What to do:
Which substrings, each with its start index, are given under the two "Explanation:" headings of the text on finding all anagrams in a string? List all five in order, keeping repeats.

Extract provided:

►

0438. Find All Anagrams in a String

438. Find All Anagrams in a String #

Problem #

Given a string s and a non-empty string p, find all the start indices of p’s anagrams in s.

Strings consists of lowercase English letters only and the length of both strings s and p will not be larger than 20,100.

The order of output does not matter.

Example 1:


Input:
s: "cbaebabacd" p: "abc"

Output:
[0, 6]

Explanation:
The substring with start index = 0 is "cba", which is an anagram of "abc".
The substring with start index = 6 is "bac", which is an anagram of "abc".

Example 2:


Input:
s: "abab" p: "ab"

Output:
[0, 1, 2]

Explanation:
The substring with start index = 0 is "ab", which is an anagram of "ab".
The substring with start index = 1 is "ba", which is an anagram of "ab".
The substring with start index = 2 is "ab", which is an anagram of "ab".

◄

Record extracts:
►

* interface between Pd(111) and LaInO3(010): ML-r2SCAN+rVV10 with HSE06 band edges electron barrier 2.51 eV
* interface between CuAu(101) and BaF2(111): ML-r2SCAN+rVV10 with HSE06 band edges electron barrier 3.85 eV
* interface between Au(111) and ScN(001): ML-r2SCAN+rVV10 with HSE06 band edges electron barrier 0.18 eV
* interface between Mo(110) and YVO4(110): ML-r2SCAN+rVV10 with HSE06 band edges electron barrier 0.36 eV
* interface between Pb(001) and LaScO3(010): ML-r2SCAN+rVV10 with HSE06 band edges electron barrier 2.67 eV
* interface between CuAu(101) and α-cristobalite-type SiO2(111): ML-r2SCAN+rVV10 with HSE06 band edges electron barrier 5.07 eV
* interface between NiAl(110) and Y2O3(110): ML-r2SCAN+rVV10 with HSE06 band edges electron barrier 2.09 eV
* interface between CuPd(110) and SrMoO4(001): ML-r2SCAN+rVV10 with HSE06 band edges electron barrier 1.20 eV
* interface between W(110) and WO3(010): ML-r2SCAN+rVV10 with HSE06 band edges electron barrier -0.15 eV
* interface between Ru(0001) and Ti-terminated CaTiO3(010): ML-r2SCAN+rVV10 with HSE06 band edges electron barrier 0.59 eV
* interface between TiN(001) and CuAlO2(01−12): ML-r2SCAN+rVV10 with HSE06 band edges electron barrier 0.95 eV
* Ba(110) on LaAlO3(10−14) (rhombohedral perovskite structure): ML-r2SCAN+rVV10 with HSE06 band edges electron barrier 0.64 eV
* interface between Mo(110) and Ti-terminated CaTiO3(010): ML-r2SCAN+rVV10 with HSE06 band edges electron barrier 0.30 eV
* interface between AgMg(110) and AlF3(11−20): ML-r2SCAN+rVV10 with HSE06 band edges electron barrier 1.82 eV
* interface between CuZn(110) and CaWO4(001): ML-r2SCAN+rVV10 with HSE06 band edges electron barrier 1.20 eV
* interface between Li(110) and LaScO3(100): ML-r2SCAN+rVV10 with HSE06 band edges electron barrier 1.25 eV
* interface between CuAu(101) and LaAlO3(10−10): ML-r2SCAN+rVV10 with HSE06 band edges electron barrier 2.18 eV
* Fe(110) on CaZrO3(001) (orthorhombic perovskite structure): ML-r2SCAN+rVV10 with HSE06 band edges electron barrier 1.44 eV
* interface between Co(0001) and α-silicon nitride-type Si3N4(10−10): ML-r2SCAN+rVV10 with HSE06 band edges electron barrier 3.98 eV
* interface between RuAl(110) and β-gallia-type Ga2O3(100): ML-r2SCAN+rVV10 with HSE06 band edges electron barrier 0.32 eV
* interface between Bi(0001) and Y2Si2O7(111): ML-r2SCAN+rVV10 with HSE06 band edges electron barrier 3.00 eV
* interface between Cu3Au(111) and KCl(001): ML-r2SCAN+rVV10 with HSE06 band edges electron barrier 3.10 eV
* interface between Co(0001) and rutile-type TiO2(110): ML-r2SCAN+rVV10 with HSE06 band edges electron barrier 0.46 eV
* Co(0001) on ZnF2(100) (rutile structure): ML-r2SCAN+rVV10 with HSE06 band edges electron barrier 1.90 eV
* interface between Tl(0001) and tetragonal zirconia-type HfO2(001): ML-r2SCAN+rVV10 with HSE06 band edges electron barrier 1.26 eV
* interface between Li(110) and anatase-type TiO2(101): ML-r2SCAN+rVV10 with HSE06 band edges electron barrier -0.04 eV
* interface between Zr(0001) and polar orthorhombic hafnia-type ZrO2(210): ML-r2SCAN+rVV10 with HSE06 band edges electron barrier 1.08 eV
* Ti(0001) on Pb-ended PbTiO3(100) (tetragonal perovskite structure): ML-r2SCAN+rVV10 with HSE06 band edges electron barrier 0.53 eV
* Au(001) on LaAlO3(11−20) (rhombohedral perovskite structure): ML-r2SCAN+rVV10 with HSE06 band edges electron barrier 2.04 eV
* Tl(0001) on HfO2(111) (baddeleyite structure): ML-r2SCAN+rVV10 with HSE06 band edges electron barrier 1.31 eV
* interface between Ni(001) and MgWO4(−111): ML-r2SCAN+rVV10 with HSE06 band edges electron barrier 0.94 eV
* interface between Os(0001) and MgAl2O4(001): ML-r2SCAN+rVV10 with HSE06 band edges electron barrier 3.67 eV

Machine-learning estimates for possibly hypothetical materials (not calculations).

BaZn2Sn2 (space group P4/nmm), neutral Sn vacancy, Sn-rich | ML-DFT-r2SCAN | formation energy: 0.9 eV
ordered Hf0.5Ti0.5Mn (space group #115) | ML-DFT-r2SCAN | plasma frequency: 3.8 eV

AgHf2(PO4)3 (space group R-3c, #167); ML-r²SCAN+U and HSE06; static dielectric constant κ: 11.5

# Estimates from a network trained on simulations for real and hypothetical materials (not first-principles results)

Crystal  Space group  Case  Method  Remark  Result
GdAlF6  Fm-3m  F on Gd's site, in the growth that favours it most  ML-r2SCAN with HSE06 band edges  further charges may be stable  E_form (E_F at midgap) 2.02 eV
Ge2TeO6  P-31m  Er on Te's site, in the growth that favours it most  ML-r2SCAN with HSE06 band edges  further charges may be stable  E_form (E_F at midgap) 0.20 eV
Tl2Al2ZrCa6Se12  P2_1, #4  substitutional As impurity at the Se site  an ML model of the study of a defect (r2SCAN, against HSE06's band edges)  further charges may be stable  E_f(defect) at E_F = (E_V + E_C)/2 for the most favorable chemical potentials 0.88 eV
ScBTe3  Pnma, #62  substitutional Si impurity at the B site, in the growth that favours it most  ML-r2SCAN+rVV10 with HSE06 band edges  further charges may be stable  E_form (E_F at midgap) 1.48 eV
polonium(IV) oxide  Fm-3m, #225  interstitial Li atom, in the growth that favours it most  ML-r2SCAN with HSE06 band edges  further charges may be stable  E_form (E_F at midgap) 0.87 eV
In6Se7  P2_1/m, #11  substitutional As impurity at the Se site, in the growth that favours it most  ML-r2SCAN+rVV10 with HSE06 band edges  further charges may be stable  E_form (E_F at midgap) 0.40 eV
lutetium orthoniobate  P2/c, #13  substitutional Zr impurity at the Lu site, in the growth that favours it most  ML-r2SCAN with HSE06 band edges  further charges may be stable  E_form (E_F at midgap) -1.26 eV
ZnBaAsF  P4/nmm, #129  Ba-site vacancy, in the growth that favours it most  ML-r2SCAN with HSE06 band edges  further charges may be stable  E_form (E_F at midgap) 1.66 eV
Zn2MoO4(TeO3)  P21  interstitial H, in the growth that favours it most  ML-r2SCAN with HSE06 band edges  further charges may be stable  E_form (E_F at midgap) 0.33 eV
BeMgS2  Pna2_1, #33  S on the Mg site, in the growth that favours it most  ML-r2SCAN with HSE06 band edges  further charges may be stable  E_form (E_F at midgap) 1.83 eV
Ag2Mg4ScAlS8  Cmmm  interstitial S, in the growth that favours it most  ML-r2SCAN with HSE06 band edges  further charges may be stable  E_form (E_F at midgap) 1.85 eV
ZnLaSbO  P4/nmm, #129  interstitial H atom  an ML model of the study of a defect (r2SCAN, against HSE06's band edges)  further charges may be stable  E_f(defect) at E_F = (E_V + E_C)/2 for the most favorable chemical potentials 1.52 eV
Mg5Zn2O7  C2/m  interstitial Ga  an ML model of the study of a defect (r2SCAN, against HSE06's band edges)  further charges may be stable  E_f(defect) at E_F = (E_V + E_C)/2 for the most favorable chemical potentials 5.71 eV
TmRbO2  R-3m, #166  O-site vacancy, in the growth that favours it most  ML-r2SCAN+rVV10 with HSE06 band edges  further charges may be stable  E_form (E_F at midgap) 1.40 eV
HfS2  R3m  S vacancy, in the growth that favours it most  ML-r2SCAN+rVV10 with HSE06 band edges  further charges may be stable  E_form (E_F at midgap) 1.14 eV
aluminium tantalate  C2/m, #12  substitutional Rh impurity at the Ta site, in the growth that favours it most  ML-r2SCAN with HSE06 band edges  further charges may be stable  E_form (E_F at midgap) 1.98 eV
Al2ZnGeN4  I-42m, #121  interstitial H atom  an ML model of the study of a defect (r2SCAN, against HSE06's band edges)  further charges may be stable  E_f(defect) at E_F = (E_V + E_C)/2 for the most favorable chemical potentials 1.69 eV
As2Se3  C2/m  I on Se's site, in the growth that favours it most  ML-r2SCAN+rVV10 with HSE06 band edges  further charges may be stable  E_form (E_F at midgap) 1.39 eV
PbLiB5O9  P2_1/c, #14  B-site vacancy, in the growth that favours it most  ML-r2SCAN with HSE06 band edges  further charges may be stable  E_form (E_F at midgap) 2.81 eV
Cs4AsPPdS8  P-1, #2  substitutional Sr impurity at the Cs site, in the growth that favours it most  ML-r2SCAN+rVV10 with HSE06 band edges  further charges may be stable  E_form (E_F at midgap) 1.11 eV
Ag3Al4Li3B2S12  C222_1, #20  Ag on the Li site, in the growth that favours it most  ML-r2SCAN with HSE06 band edges  further charges may be stable  E_form (E_F at midgap) -0.04 eV
AlZnPSe  R3m, #160  substitutional Pd impurity at the Al site  an ML model of the study of a defect (r2SCAN, against HSE06's band edges)  further charges may be stable  E_f(defect) at E_F = (E_V + E_C)/2 for the most favorable chemical potentials 2.74 eV
Cd3Sc4N6  P63/mmc  W on N's site  an ML model of the study of a defect (r2SCAN, against HSE06's band edges)  further charges may be stable  E_f(defect) at E_F = (E_V + E_C)/2 for the most favorable chemical potentials 6.29 eV
Sr4SbAsO  I4mm  interstitial Li, in the growth that favours it most  ML-r2SCAN+rVV10 with HSE06 band edges  further charges may be stable  E_form (E_F at midgap) 0.18 eV
Mg3Be9CdHg3Se16  P-43m  interstitial Be, in the growth that favours it most  ML-r2SCAN with HSE06 band edges  further charges may be stable  E_form (E_F at midgap) 2.27 eV
TaZnO3F  P-1, #2  interstitial Au atom, in the growth that favours it most  ML-r2SCAN with HSE06 band edges  further charges may be stable  E_form (E_F at midgap) 3.04 eV
lanthanum stannate  Fd-3m, #227  substitutional K impurity at the Sn site  an ML model of the study of a defect (r2SCAN, against HSE06's band edges, with one trapped carrier's self-interaction removed)  further charges may be stable  E_f(defect) at E_F = (E_V + E_C)/2 for the most favorable chemical potentials 3.92 eV
Y4Ge3O12  P-1  Ga on Ge's site  an ML model of the study of a defect (r2SCAN, against HSE06's band edges)  further charges may be stable  E_f(defect) at E_F = (E_V + E_C)/2 for the most favorable chemical potentials 0.17 eV
BaMn4O9  C2/c  O vacancy, in the growth that favours it most  ML-r2SCAN with HSE06 band edges  further charges may be stable  E_form (E_F at midgap) 0.72 eV
SrZn6F8  Fm-3m, #225  substitutional Nd impurity at the Sr site  an ML model of the study of a defect (r2SCAN, against HSE06's band edges, with one trapped carrier's self-interaction removed)  further charges may be stable  E_f(defect) at E_F = (E_V + E_C)/2 for the most favorable chemical potentials -0.08 eV
CrAsS  Pmn2_1, #31  substitutional F impurity at the S site, in the growth that favours it most  ML-r2SCAN with HSE06 band edges  further charges may be stable  E_form (E_F at midgap) 1.63 eV
tungsten(IV) selenide  P6_3/mmc, #194  substitutional As impurity at the Se site  an ML model of the study of a defect (r2SCAN+rVV10, against HSE06's band edges)  further charges may be stable  E_f(defect) at E_F = (E_V + E_C)/2 for the most favorable chemical potentials 0.30 eV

◄

Answer to this exercise:
- "cba", start index = 0
- "bac", start index = 6
- "ab", start index = 0
- "ba", start index = 1
- "ab", start index = 2